## GOAL OF THE EXERCISE
The response must consist of the lines below from the one with "H -2.62 2.555 1.816" through the one with "H -2.9 -1.327 1.266", exactly as they appear and with both ends kept.

## ENTRIES SHOWN
########################################

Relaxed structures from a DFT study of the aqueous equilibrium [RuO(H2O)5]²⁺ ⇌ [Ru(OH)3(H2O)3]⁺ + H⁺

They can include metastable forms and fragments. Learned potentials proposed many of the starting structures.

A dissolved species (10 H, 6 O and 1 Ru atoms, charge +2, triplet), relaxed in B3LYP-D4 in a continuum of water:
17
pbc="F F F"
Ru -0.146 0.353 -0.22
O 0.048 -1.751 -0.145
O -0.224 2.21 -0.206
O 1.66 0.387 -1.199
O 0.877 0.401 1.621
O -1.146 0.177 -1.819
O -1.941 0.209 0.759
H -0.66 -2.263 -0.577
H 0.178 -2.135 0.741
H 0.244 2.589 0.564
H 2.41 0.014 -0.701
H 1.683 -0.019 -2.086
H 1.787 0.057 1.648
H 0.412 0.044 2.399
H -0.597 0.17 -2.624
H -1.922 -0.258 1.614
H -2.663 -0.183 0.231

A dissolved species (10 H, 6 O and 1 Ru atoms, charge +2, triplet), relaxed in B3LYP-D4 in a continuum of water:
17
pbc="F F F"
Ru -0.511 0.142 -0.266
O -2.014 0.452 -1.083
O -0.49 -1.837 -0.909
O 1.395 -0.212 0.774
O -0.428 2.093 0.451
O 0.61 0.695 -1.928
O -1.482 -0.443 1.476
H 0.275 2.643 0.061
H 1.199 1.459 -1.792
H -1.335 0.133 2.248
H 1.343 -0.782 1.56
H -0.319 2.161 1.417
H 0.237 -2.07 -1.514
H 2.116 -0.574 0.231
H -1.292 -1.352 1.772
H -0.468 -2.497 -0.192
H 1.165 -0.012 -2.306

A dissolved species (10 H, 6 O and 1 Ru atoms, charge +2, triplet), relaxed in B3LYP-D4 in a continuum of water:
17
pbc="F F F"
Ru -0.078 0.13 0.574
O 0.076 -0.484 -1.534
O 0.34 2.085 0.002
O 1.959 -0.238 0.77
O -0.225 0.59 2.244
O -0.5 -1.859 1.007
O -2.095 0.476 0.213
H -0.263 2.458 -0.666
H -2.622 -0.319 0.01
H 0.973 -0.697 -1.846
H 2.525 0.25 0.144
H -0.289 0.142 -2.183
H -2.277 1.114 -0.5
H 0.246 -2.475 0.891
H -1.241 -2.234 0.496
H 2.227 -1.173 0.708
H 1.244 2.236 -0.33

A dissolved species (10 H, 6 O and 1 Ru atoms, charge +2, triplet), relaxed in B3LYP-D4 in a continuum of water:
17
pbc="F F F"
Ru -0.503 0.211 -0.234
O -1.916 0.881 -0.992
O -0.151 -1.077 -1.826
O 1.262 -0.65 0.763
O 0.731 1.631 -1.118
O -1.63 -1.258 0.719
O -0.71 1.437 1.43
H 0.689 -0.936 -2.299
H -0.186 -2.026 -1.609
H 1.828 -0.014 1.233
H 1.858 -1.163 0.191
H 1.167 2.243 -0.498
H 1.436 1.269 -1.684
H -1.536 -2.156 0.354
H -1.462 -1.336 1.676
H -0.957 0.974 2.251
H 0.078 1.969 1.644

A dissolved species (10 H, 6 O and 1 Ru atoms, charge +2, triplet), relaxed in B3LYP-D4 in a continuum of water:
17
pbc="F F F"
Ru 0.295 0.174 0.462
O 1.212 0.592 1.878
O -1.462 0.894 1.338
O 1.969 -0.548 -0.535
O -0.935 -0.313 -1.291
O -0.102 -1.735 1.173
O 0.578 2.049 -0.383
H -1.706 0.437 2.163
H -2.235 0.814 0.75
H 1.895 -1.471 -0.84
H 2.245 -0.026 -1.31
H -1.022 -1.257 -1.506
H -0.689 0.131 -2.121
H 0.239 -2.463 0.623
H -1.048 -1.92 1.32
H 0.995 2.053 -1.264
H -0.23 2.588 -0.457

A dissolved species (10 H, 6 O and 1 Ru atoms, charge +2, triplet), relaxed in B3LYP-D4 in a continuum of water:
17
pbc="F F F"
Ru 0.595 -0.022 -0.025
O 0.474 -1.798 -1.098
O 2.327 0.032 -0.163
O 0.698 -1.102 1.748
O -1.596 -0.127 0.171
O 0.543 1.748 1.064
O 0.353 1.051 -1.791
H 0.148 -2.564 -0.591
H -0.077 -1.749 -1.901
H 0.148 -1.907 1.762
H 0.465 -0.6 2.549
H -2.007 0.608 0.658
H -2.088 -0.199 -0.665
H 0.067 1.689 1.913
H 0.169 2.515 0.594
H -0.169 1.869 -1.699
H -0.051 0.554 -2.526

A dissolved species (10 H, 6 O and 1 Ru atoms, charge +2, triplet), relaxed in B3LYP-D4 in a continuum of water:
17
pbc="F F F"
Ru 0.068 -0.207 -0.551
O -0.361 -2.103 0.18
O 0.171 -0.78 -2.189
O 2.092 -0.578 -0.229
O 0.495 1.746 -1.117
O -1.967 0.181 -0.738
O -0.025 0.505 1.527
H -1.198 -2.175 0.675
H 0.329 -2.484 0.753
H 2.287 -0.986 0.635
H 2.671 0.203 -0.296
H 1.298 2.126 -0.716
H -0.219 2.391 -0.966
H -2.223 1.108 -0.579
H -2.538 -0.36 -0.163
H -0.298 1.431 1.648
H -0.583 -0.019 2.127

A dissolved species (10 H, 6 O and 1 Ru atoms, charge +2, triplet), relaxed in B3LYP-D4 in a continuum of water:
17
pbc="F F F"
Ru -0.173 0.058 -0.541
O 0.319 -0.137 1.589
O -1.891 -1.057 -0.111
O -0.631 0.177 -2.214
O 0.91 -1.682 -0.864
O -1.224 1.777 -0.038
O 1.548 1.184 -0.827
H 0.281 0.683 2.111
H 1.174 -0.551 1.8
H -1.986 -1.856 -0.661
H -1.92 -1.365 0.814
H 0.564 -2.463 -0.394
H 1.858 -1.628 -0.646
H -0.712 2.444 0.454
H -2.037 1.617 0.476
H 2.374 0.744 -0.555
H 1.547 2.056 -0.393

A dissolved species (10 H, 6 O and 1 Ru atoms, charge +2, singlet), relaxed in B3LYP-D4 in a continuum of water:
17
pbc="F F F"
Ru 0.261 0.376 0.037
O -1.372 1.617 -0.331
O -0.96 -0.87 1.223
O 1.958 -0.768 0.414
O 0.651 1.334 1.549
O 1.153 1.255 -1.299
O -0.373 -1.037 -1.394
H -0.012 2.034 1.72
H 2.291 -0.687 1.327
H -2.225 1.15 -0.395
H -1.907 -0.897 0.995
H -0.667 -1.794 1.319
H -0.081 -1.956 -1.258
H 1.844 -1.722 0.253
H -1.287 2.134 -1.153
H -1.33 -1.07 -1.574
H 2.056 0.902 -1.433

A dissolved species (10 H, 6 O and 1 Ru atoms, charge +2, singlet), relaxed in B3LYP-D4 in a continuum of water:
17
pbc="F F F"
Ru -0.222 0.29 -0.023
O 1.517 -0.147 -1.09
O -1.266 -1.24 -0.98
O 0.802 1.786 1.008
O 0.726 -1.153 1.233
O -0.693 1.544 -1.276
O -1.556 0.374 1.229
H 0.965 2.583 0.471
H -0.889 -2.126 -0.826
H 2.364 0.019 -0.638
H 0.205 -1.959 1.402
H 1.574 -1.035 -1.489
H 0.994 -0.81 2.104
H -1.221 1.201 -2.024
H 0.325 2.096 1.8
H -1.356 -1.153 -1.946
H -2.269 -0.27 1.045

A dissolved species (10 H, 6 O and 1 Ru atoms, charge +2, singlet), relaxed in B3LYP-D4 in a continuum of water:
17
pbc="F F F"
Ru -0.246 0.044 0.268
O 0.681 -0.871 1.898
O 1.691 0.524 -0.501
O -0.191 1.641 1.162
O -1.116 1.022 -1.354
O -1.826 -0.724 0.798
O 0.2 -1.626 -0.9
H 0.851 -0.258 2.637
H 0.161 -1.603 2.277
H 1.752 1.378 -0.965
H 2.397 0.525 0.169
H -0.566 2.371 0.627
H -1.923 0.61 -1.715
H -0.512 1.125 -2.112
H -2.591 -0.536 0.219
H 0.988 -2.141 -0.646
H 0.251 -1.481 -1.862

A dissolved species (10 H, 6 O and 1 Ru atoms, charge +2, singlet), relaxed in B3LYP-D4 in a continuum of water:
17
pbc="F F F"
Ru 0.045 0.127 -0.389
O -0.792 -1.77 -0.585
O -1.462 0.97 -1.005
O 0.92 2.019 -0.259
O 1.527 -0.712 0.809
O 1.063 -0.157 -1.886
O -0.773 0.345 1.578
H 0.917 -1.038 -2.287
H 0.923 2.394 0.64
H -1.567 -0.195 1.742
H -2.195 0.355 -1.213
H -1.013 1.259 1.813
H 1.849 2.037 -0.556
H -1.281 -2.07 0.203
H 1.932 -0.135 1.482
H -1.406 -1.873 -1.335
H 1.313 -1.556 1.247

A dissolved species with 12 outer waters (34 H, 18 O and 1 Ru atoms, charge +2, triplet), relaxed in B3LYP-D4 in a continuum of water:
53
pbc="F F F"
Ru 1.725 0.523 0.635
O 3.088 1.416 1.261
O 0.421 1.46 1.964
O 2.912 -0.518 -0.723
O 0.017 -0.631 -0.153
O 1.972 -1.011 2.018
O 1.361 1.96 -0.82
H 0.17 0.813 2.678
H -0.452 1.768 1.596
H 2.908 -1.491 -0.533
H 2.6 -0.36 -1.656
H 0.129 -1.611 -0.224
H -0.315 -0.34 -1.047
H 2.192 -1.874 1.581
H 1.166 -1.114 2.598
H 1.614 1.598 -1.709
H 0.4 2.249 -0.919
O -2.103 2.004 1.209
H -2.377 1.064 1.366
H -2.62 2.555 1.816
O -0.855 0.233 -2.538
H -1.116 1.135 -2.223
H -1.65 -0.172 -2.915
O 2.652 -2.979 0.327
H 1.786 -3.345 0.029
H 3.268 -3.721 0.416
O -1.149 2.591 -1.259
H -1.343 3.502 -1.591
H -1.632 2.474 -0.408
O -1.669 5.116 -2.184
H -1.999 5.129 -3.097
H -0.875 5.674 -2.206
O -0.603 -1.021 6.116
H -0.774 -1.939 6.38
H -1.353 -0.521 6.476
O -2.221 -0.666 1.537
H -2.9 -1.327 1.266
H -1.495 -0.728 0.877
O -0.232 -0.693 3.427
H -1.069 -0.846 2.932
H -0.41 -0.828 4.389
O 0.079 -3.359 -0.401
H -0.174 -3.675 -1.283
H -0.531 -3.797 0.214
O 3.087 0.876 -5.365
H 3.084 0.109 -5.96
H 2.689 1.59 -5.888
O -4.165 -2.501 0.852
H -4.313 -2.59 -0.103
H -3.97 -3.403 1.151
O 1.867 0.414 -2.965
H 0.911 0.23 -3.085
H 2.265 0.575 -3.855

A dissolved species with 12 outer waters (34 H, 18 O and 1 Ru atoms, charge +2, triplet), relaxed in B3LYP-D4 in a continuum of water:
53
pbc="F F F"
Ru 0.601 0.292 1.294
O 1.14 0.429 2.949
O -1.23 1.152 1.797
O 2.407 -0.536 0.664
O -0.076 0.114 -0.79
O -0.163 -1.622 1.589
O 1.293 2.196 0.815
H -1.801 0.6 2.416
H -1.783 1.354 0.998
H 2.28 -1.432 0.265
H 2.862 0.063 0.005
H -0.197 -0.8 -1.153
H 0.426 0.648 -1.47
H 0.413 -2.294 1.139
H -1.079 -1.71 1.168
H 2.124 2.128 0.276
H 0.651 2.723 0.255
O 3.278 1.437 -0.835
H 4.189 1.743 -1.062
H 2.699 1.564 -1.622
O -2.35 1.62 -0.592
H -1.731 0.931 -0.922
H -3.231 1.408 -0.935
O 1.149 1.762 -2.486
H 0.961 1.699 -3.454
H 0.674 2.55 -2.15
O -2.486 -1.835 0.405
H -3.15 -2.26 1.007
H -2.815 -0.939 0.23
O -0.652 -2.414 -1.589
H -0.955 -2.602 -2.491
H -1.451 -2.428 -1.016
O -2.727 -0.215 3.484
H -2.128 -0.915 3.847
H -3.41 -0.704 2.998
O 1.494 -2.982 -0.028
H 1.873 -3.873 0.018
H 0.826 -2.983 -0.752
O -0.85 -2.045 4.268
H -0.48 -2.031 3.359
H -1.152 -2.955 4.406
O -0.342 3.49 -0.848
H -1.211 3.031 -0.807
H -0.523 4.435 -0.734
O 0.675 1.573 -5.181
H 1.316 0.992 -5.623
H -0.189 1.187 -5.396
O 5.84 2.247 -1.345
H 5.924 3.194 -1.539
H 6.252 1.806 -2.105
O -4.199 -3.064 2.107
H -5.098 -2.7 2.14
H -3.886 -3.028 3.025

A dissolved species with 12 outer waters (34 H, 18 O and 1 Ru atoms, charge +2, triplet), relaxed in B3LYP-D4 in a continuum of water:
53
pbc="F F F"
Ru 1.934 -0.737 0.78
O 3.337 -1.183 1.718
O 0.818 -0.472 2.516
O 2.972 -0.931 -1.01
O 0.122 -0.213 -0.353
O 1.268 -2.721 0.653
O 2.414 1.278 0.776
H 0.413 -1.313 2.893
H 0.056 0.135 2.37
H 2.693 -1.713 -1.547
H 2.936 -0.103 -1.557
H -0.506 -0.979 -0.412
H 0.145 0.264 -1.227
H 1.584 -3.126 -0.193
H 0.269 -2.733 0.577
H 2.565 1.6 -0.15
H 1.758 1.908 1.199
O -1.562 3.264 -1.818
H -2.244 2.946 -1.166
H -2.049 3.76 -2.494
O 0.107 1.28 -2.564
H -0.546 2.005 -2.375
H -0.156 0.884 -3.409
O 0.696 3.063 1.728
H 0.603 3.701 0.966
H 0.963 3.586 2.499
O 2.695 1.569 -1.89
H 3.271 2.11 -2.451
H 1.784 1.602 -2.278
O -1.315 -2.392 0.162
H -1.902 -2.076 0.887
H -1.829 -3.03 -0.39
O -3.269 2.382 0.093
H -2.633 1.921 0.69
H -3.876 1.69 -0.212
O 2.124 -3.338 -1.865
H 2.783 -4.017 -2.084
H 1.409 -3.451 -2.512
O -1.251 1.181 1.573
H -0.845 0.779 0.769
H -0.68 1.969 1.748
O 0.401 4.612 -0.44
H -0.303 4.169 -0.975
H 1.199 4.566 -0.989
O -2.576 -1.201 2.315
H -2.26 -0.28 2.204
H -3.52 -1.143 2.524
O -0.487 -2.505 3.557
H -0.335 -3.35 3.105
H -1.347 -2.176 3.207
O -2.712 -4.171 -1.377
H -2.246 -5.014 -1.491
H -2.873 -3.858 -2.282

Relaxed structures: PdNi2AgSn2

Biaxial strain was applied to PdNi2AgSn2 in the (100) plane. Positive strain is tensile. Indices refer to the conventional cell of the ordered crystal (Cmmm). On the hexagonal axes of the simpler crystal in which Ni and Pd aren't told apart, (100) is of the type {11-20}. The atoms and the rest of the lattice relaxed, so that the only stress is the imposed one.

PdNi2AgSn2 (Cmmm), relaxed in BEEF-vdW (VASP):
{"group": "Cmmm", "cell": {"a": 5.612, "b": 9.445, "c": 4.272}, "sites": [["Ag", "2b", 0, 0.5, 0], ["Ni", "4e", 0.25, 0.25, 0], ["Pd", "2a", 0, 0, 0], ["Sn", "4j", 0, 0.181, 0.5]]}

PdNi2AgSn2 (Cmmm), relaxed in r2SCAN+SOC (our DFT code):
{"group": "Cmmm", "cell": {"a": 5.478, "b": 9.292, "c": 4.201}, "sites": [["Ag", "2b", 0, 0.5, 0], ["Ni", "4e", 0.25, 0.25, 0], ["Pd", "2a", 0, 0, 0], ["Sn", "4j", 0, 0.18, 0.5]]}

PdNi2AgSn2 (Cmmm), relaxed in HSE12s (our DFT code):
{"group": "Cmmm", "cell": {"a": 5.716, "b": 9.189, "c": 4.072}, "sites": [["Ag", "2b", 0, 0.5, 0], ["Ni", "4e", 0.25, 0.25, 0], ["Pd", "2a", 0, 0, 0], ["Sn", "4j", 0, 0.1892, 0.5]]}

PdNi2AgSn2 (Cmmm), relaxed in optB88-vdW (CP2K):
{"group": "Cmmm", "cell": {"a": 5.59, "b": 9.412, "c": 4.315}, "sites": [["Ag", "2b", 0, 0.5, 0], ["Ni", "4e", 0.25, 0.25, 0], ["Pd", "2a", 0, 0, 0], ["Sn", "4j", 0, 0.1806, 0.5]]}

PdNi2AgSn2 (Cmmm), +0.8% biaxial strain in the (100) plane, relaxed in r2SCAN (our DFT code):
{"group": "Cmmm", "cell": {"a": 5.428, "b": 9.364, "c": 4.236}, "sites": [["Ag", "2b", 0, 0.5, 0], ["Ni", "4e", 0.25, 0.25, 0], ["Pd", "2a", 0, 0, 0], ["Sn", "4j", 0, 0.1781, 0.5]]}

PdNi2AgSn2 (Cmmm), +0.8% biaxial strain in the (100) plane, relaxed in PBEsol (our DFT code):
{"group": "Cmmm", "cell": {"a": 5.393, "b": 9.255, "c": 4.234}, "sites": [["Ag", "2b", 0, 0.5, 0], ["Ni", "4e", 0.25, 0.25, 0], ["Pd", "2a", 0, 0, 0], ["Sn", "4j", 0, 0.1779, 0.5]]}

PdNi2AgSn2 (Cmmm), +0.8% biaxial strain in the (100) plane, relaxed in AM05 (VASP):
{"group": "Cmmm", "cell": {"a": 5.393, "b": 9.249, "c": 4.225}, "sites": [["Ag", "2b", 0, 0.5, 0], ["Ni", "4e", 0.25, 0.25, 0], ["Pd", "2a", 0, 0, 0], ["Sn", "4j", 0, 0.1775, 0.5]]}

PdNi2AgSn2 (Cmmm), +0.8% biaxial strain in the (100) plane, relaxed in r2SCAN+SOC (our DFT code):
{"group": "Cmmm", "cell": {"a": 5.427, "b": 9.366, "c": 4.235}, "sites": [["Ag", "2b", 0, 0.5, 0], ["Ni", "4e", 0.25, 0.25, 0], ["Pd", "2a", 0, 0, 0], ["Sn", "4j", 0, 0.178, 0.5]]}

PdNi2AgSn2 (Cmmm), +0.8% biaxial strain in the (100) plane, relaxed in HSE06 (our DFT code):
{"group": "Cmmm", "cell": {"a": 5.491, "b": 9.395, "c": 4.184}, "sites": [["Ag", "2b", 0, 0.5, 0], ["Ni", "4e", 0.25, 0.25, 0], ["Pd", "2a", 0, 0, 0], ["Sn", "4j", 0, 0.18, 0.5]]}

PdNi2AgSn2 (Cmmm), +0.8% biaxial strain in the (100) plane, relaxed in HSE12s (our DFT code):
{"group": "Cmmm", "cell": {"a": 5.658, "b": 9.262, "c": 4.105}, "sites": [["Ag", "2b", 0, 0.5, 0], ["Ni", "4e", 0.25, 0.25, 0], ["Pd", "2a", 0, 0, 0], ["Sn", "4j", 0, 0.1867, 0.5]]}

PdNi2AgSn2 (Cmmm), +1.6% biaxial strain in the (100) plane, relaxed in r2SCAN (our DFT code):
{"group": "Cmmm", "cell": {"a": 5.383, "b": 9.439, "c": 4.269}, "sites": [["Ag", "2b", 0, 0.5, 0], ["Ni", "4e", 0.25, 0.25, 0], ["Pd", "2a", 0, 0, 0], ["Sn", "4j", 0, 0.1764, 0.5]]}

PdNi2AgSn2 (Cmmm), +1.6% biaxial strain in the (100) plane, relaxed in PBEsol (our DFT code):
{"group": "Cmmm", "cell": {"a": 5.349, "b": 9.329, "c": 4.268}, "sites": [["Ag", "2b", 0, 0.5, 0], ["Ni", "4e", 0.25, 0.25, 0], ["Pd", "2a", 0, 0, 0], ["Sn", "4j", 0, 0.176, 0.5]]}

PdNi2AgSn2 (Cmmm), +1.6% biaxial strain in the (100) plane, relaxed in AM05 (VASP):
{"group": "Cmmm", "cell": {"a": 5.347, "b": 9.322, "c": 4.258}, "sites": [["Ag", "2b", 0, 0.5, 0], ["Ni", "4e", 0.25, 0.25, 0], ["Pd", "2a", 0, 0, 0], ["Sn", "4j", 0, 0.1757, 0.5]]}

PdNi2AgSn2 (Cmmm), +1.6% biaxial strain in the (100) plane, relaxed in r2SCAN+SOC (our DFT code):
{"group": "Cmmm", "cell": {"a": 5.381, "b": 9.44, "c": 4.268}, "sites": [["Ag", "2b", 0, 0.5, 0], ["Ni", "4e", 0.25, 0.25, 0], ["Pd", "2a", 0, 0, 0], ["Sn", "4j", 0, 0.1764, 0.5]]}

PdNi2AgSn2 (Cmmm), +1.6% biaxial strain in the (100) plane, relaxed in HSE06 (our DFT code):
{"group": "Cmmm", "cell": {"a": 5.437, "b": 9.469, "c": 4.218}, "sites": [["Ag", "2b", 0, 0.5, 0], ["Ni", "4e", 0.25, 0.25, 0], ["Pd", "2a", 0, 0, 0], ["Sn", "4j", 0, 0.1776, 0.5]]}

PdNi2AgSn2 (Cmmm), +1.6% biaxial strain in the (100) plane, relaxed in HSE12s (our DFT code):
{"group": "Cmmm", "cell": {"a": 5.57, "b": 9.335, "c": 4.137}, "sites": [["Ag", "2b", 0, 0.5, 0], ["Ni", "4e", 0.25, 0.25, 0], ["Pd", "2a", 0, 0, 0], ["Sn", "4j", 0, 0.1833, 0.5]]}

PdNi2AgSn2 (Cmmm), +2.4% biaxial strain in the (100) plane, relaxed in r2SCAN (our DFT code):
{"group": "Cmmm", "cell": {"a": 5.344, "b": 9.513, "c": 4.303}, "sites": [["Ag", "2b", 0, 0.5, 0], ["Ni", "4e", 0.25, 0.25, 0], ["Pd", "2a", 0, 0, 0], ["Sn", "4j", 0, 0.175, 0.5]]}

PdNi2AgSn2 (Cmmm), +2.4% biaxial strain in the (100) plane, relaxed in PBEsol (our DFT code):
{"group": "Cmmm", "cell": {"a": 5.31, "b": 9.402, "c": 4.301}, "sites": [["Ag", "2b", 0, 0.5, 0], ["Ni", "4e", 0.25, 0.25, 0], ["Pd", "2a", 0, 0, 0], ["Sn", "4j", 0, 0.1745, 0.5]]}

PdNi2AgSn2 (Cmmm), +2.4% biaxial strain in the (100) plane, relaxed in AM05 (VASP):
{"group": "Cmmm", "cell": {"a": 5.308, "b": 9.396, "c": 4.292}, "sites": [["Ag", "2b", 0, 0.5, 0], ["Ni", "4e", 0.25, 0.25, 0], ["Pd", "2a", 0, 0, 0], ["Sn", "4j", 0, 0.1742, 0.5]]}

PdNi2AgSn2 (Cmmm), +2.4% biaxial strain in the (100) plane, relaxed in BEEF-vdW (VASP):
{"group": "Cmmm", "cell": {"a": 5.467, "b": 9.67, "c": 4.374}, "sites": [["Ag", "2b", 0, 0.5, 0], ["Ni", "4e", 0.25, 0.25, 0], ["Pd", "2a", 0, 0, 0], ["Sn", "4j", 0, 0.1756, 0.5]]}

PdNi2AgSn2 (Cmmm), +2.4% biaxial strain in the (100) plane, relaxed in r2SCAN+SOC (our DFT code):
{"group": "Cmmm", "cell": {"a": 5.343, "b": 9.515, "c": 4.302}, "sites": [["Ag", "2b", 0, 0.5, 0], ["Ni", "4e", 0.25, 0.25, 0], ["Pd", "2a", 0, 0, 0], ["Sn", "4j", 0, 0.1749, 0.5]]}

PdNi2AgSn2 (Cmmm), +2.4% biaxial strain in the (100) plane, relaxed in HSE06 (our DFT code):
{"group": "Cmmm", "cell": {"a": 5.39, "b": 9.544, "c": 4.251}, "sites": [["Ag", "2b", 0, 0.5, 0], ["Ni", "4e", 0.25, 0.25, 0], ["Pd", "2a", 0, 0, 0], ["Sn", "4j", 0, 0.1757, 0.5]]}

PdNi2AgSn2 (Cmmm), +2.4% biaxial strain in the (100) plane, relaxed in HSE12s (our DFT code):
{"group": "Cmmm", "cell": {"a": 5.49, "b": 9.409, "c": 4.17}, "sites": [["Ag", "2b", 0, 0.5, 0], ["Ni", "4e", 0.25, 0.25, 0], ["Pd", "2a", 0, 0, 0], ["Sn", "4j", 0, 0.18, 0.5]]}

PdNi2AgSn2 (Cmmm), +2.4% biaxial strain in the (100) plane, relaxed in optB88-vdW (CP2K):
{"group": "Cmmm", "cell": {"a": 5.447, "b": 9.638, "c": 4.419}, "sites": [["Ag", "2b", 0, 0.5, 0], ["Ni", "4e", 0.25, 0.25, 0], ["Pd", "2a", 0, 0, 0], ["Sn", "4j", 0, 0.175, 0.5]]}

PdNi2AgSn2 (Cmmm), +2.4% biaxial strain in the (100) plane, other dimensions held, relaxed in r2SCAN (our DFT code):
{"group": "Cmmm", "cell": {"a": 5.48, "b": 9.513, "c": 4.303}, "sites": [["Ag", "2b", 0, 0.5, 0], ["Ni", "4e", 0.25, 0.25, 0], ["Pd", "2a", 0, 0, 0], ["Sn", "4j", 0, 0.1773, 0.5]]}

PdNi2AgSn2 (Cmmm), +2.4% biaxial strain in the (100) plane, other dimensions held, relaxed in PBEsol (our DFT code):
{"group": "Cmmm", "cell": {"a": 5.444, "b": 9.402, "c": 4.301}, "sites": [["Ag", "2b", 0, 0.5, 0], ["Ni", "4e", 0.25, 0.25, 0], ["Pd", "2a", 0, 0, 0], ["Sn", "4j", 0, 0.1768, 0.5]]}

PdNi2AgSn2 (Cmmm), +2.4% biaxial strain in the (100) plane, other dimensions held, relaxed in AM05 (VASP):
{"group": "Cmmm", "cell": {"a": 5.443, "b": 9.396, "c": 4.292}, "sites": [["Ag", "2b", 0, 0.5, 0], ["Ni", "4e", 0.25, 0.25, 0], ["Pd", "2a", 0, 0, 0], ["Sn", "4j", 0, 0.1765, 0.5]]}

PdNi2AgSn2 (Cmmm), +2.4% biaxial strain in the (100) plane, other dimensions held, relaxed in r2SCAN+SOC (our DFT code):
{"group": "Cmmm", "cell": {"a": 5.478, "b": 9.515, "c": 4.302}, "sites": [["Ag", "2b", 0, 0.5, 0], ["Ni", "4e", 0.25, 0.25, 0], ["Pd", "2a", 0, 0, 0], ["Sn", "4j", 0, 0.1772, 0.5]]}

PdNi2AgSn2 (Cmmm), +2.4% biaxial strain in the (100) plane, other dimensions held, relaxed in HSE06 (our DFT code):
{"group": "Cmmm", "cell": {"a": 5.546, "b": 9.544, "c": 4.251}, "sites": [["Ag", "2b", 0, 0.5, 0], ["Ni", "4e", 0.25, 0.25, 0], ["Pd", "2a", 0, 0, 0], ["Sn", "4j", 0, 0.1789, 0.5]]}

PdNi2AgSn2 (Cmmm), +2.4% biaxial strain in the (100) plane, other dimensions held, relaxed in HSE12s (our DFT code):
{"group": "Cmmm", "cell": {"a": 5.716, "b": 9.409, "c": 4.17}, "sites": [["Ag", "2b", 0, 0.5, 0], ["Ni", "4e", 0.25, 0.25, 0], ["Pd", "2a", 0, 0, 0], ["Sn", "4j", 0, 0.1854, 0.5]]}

########################################

## EXERCISE RESPONSE
H -2.62 2.555 1.816
O -0.855 0.233 -2.538
H -1.116 1.135 -2.223
H -1.65 -0.172 -2.915
O 2.652 -2.979 0.327
H 1.786 -3.345 0.029
H 3.268 -3.721 0.416
O -1.149 2.591 -1.259
H -1.343 3.502 -1.591
H -1.632 2.474 -0.408
O -1.669 5.116 -2.184
H -1.999 5.129 -3.097
H -0.875 5.674 -2.206
O -0.603 -1.021 6.116
H -0.774 -1.939 6.38
H -1.353 -0.521 6.476
O -2.221 -0.666 1.537
H -2.9 -1.327 1.266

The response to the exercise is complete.